Would you please print the data a second time, exactly as it stands?

>>>>>

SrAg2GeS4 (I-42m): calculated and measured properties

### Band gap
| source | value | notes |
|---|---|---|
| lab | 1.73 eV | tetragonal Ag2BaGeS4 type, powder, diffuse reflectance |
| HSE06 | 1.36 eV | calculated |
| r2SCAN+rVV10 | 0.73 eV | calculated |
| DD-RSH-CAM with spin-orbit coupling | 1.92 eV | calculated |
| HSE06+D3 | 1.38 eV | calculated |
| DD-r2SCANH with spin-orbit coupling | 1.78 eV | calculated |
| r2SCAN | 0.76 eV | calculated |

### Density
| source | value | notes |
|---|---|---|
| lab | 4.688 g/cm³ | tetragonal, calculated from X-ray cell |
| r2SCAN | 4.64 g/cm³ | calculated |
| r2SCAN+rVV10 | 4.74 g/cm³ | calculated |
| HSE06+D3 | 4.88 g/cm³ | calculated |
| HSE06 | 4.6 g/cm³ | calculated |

<<<<<

(EXERCISE OUTPUT)
SrAg2GeS4 (I-42m): calculated and measured properties

### Band gap
| source | value | notes |
|---|---|---|
| lab | 1.73 eV | tetragonal Ag2BaGeS4 type, powder, diffuse reflectance |
| HSE06 | 1.36 eV | calculated |
| r2SCAN+rVV10 | 0.73 eV | calculated |
| DD-RSH-CAM with spin-orbit coupling | 1.92 eV | calculated |
| HSE06+D3 | 1.38 eV | calculated |
| DD-r2SCANH with spin-orbit coupling | 1.78 eV | calculated |
| r2SCAN | 0.76 eV | calculated |

### Density
| source | value | notes |
|---|---|---|
| lab | 4.688 g/cm³ | tetragonal, calculated from X-ray cell |
| r2SCAN | 4.64 g/cm³ | calculated |
| r2SCAN+rVV10 | 4.74 g/cm³ | calculated |
| HSE06+D3 | 4.88 g/cm³ | calculated |
| HSE06 | 4.6 g/cm³ | calculated |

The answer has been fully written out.